* **Requirement**
According to the blog page "From Round to Square (and back)", at what time does a new post appear every day?

* **Text provided**
■ ■ ■ ■ ■

From Round to Square (and back)

For The Emperor's Teacher, scroll down (↓) to "Topics." It's the management book that will rock the world (and break the vase, as you will see). Click or paste the following link for a recent profile of the project: http://magazine.beloit.edu/?story_id=240813&issue_id=240610

A new post appears every day at 12:05* (CDT). There's more, though. Take a look at the right-hand side of the page for over four years of material (2,000 posts and growing) from Seinfeld and country music to every single day of the Chinese lunar calendar...translated. Look here ↓ and explore a little. It will take you all the way down the page...from round to square (and back again).
*Occasionally I will leave a long post up for thirty-six hours, and post a shorter entry at noon the next day.

Sunday, December 25, 2011

Hurtin', Leavin' and Longin' (34)—Country-Western Holiday

[a] Jagged RF
In the spirit of the holidays, I have chosen five songs by country-western artists (the last has been featured on this blog before, but certainly went far beyond the genre as the 1950s turned into the 1960s). The number five is hardly here by chance. Classical Chinese cosmology teaches that everything is made up of fives. When I teach students how to think about this challenging concept, I always stress the way in which the "five directions" (add "center"), the "five mountains," or the "five colors" are meant to represent the whole—everything. I would be getting just a little too technical if I spent much time stressing that they do more than "represent" everything. In a special sort of cosmic way, they are meant to be everything. The five mountains are the mountains. The five colors are color. And so forth.

[b] Cosmology RF
If you are wondering where this is going, I want to stress the ancient Chinese idea of the "five seasons." The five seasons (add "center") are the year, and each is its own little self-contained whole of wonder. That is the theme for today's holiday songs. They're all country...sort of. They're all about the holidays...sort of. And they're all, well, cosmic. Sort of.

■ ■ ■ ■ ■

* **Data section**
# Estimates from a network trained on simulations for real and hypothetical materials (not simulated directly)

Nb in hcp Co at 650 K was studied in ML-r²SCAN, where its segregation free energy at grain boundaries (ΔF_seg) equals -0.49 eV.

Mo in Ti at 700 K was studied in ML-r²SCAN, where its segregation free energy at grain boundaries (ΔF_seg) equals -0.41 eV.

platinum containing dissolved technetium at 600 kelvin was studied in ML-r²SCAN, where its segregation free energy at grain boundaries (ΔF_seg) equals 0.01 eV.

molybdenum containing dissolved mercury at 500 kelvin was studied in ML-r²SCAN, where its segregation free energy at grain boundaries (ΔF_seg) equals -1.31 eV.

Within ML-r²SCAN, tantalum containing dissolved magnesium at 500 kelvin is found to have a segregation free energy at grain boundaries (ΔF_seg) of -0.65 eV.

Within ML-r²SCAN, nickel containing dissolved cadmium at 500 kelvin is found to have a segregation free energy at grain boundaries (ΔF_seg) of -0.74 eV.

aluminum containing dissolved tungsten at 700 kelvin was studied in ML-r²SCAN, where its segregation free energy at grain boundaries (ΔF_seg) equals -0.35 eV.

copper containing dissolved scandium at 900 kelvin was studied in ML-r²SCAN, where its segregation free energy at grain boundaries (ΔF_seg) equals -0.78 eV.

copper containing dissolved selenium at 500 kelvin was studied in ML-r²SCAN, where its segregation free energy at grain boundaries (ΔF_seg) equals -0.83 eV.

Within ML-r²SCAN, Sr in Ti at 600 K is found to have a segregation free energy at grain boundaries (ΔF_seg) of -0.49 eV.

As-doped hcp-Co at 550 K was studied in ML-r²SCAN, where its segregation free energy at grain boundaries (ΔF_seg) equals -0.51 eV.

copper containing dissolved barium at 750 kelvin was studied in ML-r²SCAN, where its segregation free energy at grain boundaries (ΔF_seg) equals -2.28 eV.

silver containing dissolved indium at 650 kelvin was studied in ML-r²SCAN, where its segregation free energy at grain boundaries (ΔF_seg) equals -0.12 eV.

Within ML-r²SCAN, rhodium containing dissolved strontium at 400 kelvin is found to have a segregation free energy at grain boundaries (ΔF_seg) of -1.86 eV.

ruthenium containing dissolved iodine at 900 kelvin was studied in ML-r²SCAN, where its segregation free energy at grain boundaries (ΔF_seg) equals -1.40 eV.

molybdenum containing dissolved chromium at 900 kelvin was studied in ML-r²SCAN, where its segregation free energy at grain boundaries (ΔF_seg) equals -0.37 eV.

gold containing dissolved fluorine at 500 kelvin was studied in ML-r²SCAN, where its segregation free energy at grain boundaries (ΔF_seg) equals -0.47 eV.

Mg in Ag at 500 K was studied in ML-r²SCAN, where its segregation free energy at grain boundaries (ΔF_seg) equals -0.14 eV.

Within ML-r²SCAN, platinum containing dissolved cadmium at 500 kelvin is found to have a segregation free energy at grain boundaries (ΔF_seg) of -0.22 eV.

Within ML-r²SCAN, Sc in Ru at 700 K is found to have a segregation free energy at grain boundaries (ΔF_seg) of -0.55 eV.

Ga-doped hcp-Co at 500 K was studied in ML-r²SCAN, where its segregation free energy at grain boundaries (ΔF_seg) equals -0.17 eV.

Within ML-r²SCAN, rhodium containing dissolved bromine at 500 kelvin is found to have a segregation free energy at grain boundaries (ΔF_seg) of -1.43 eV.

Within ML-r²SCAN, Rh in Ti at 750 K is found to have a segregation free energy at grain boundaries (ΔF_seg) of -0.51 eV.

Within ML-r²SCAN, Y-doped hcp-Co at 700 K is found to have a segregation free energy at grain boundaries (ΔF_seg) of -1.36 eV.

■ ■ ■ ■ ■

* **Response to the exercise**
A new post appears every day at 12:05 (CDT).